According to the page text on whether the universe is spinning, which survey imaged the thousands of spiral galaxies whose recent study is said to indicate that the universe could be spinning?

:: Page text ::
Segment Open

Get PJ Media on your Apple

PJM Lifestyle

Is the Universe Spinning?

Considering the mystery of dark matter.

by
Ronald R. Cherry

Bio

December 19, 2013 - 12:00 pm

shutterstock_157290917

Dark matter and the so-called dark energy of our universe can be accounted for by an alternative cosmological theory. We normally think of the Big Bang as a violently expanding universe where all the mass was flung out centrifugally in a bomb-like explosion leaving essentially nothing at the center. The presence of dark energy has been proposed in this now standard cosmology since observations indicate that the universe is expanding at an accelerating rate. An alternative theory is that the Big Bang was a violent rotational expansion of matter flung off from a rotating ultra-massive black hole at its center, with the universe in an expanding (but eventually stable) rotation around the remaining dark matter (the remaining ultra-massive black hole) at the center of the universe. Under this cosmology the universe would still be expanding from the center, but decelerating centrifugally (via centripetally opposing gravitational force) into a final average orbital radius, while maintaining fixed radial acceleration (average angular velocity squared divided by average radius) and fixed angular momentum (average angular velocity times average radius times mass). Physicists in India have proposed such a theory for the Big Bang.

“One possible explanation as to how all objects acquired the property of spin could be cosmological models which also contain a term involving the primordial spin of the universe. In homogenous and isotropic models, universe with matter may not only expand but also rotate… Recent work on the study of thousands of spiral galaxies imaged by Sloan Digital Sky Survey does in fact indicate that the universe could be spinning… Here we have cosmological model involving the primordial rotation of the universe, invoked to understand the origin of the rotation or spin of objects over a wide range of masses from stars to galaxies… a cosmological model with a large scale primordial rotation term of this order can give an accelerating universe mimicking [via radial acceleration] a dark energy term [for the commonly accepted centrifugally  accelerating universe].”  C Sivaram and Kenath Arun

Dark energy remains a theory since no one has observed it, or an effect from it, which cannot be accounted for by a better explanation. Dark energy need not be invoked in the case of rotational cosmology since the initial energy required for rotational expansion would be all that is necessary to explain a presently expanding universe in radial (orbital) acceleration around an ultra-massive black hole at its center. In addition to solving the problem of dark matter and dark energy, rotational cosmology also provides us with a picture of the universe which matches the observable rotation of planets in our own solar system, and the rotation of observable spiral galaxies, some or all of which may orbit super-massive black holes at their center.

Segment Closed

:: Data supplied ::
Segment Open

DFT results

Crystal; Symmetry; System; Functional; Result
NiGe₂; #64; +2% isotropic strain within the (010) plane; GGA-PBEsol; "density of states within about 0.4 eV of the Fermi energy 0.380 states/eV per atom; average of the two in-plane principal stresses (tension taken as positive) 4.560 GPa"
MnCr2GeS6; R3; R3 order with 75% unlike pairs; r2SCAN-L; "density of states within about 0.4 eV of the Fermi energy 0.349 states/eV per atom; DOS spin polarization near EF 35.29 %; largest local magnetic moment (spin contribution) 4.013 Bohr magnetons"
RuCo₂CuRh₂Al₆; #25; -; HSE; density of states within about 0.4 eV of the Fermi energy 0.251 states/eV per atom
SnSi₅CGe₅; #156; -; MS0; density of states within about 0.4 eV of the Fermi energy 0.095 states/eV per atom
HSE06 hybrid DFT gives H in an interstitial position in monoclinic ZrO2 (charge 0, spin 1/2, about C1 symmetry, nucleus: Zr with 7 O at 2.05 to 2.30 Å, 5.71 Å from the atom with the most spin) (remark: hardly checked against measurements for such a metal; this charge is never the stable one; much of the isotropic part may be the PAW potential's error; the isotropic part is numerically unsure by about 3 MHz; the orbital term is left out, and may be large; the isotropic part lacks core polarization) a smallest-magnitude principal value of the ⁹¹Zr hyperfine tensor of -5.23 MHz, a ⁹¹Zr principal hyperfine coupling constant of intermediate magnitude of -6.21 MHz and a ⁹¹Zr principal hyperfine coupling constant of largest magnitude of -6.62 MHz.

Segment Closed

:: Response area ::
The Sloan Digital Sky Survey.